District attorney calls Clark legal theories ‘unusual’

Willis took several swipes at the legal claims Clark is pushing, telling the federal court that “the theory the defendant advances could charitably be characterized as unusual.”

Clark’s bid to move her case to federal court is more broadly framed than Meadows,’ and Clark argues that the federal court should follow the rules of federal removal in civil proceedings. Such rulings would require state court proceedings for entire case – for all the defendants – to automatically be paused and moved to federal court, Clark argued in court filings earlier this week.

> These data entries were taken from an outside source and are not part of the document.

Calculated properties

## second intermediate in the aqueous cleavage of the Nb-N bond of NbO(OH)2-NHNbO(OH)2 (a cluster model of the oxidised surface of a nitride of Nb) by HF2⁻, 3 further explicit waters, etchant at 1 mol/L, a path on which the metal first binds the new group; at this point: with the bond whole and a new group other than water on the metal
ωB97M-V/SMD//B3LYP-D4 results
Nb-N WBO (bond to leaving group): 0.44
charge of the central Nb in Knizia's intrinsic atomic orbital scheme: 1.85 e
IAO charge on the leaving N: -0.97 e

## transition state in the aqueous cleavage of the Nb-N bond of NbO(OH)2-NHNbO(OH)2 (a cluster model of the oxidised surface of a nitride of Nb) by OH⁻, 3 further explicit waters, etchant at 1 mol/L, hydrolysis; at this point: Nb-N breaks
ωB97M-V/SMD//B3LYP-D4 results
Nb-N WBO (bond to leaving group): 0.17
charge of the central Nb in Knizia's intrinsic atomic orbital scheme: 1.77 e
IAO charge on the leaving N: -0.94 e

“Because any urgency in the defendant’s situation is entirely attributable to his own delay, he should not be rewarded with a stay that deprives the state of the opportunity to first oppose removal of his criminal case,” Willis wrote.

Willis pushed back on his claim that the special purpose grand jury prosecutors used to investigate the election subversion was a civil entity, therefore triggering the civil rules. She submitted to the federal court a state court ruling during those proceedings that described the special grand jury as criminal in nature.

“The pending indictment against defendant is exclusively criminal,” she wrote.

“As inconvenient as modern air travel can admittedly be, whatever nuisance involved in the defendant securing a flight to Atlanta within the window provided is self-evidently insufficient justification to invoke this court’s authority to enjoin a state felony criminal prosecution,” Willis continued.

This headline and story have been updated with additional developments.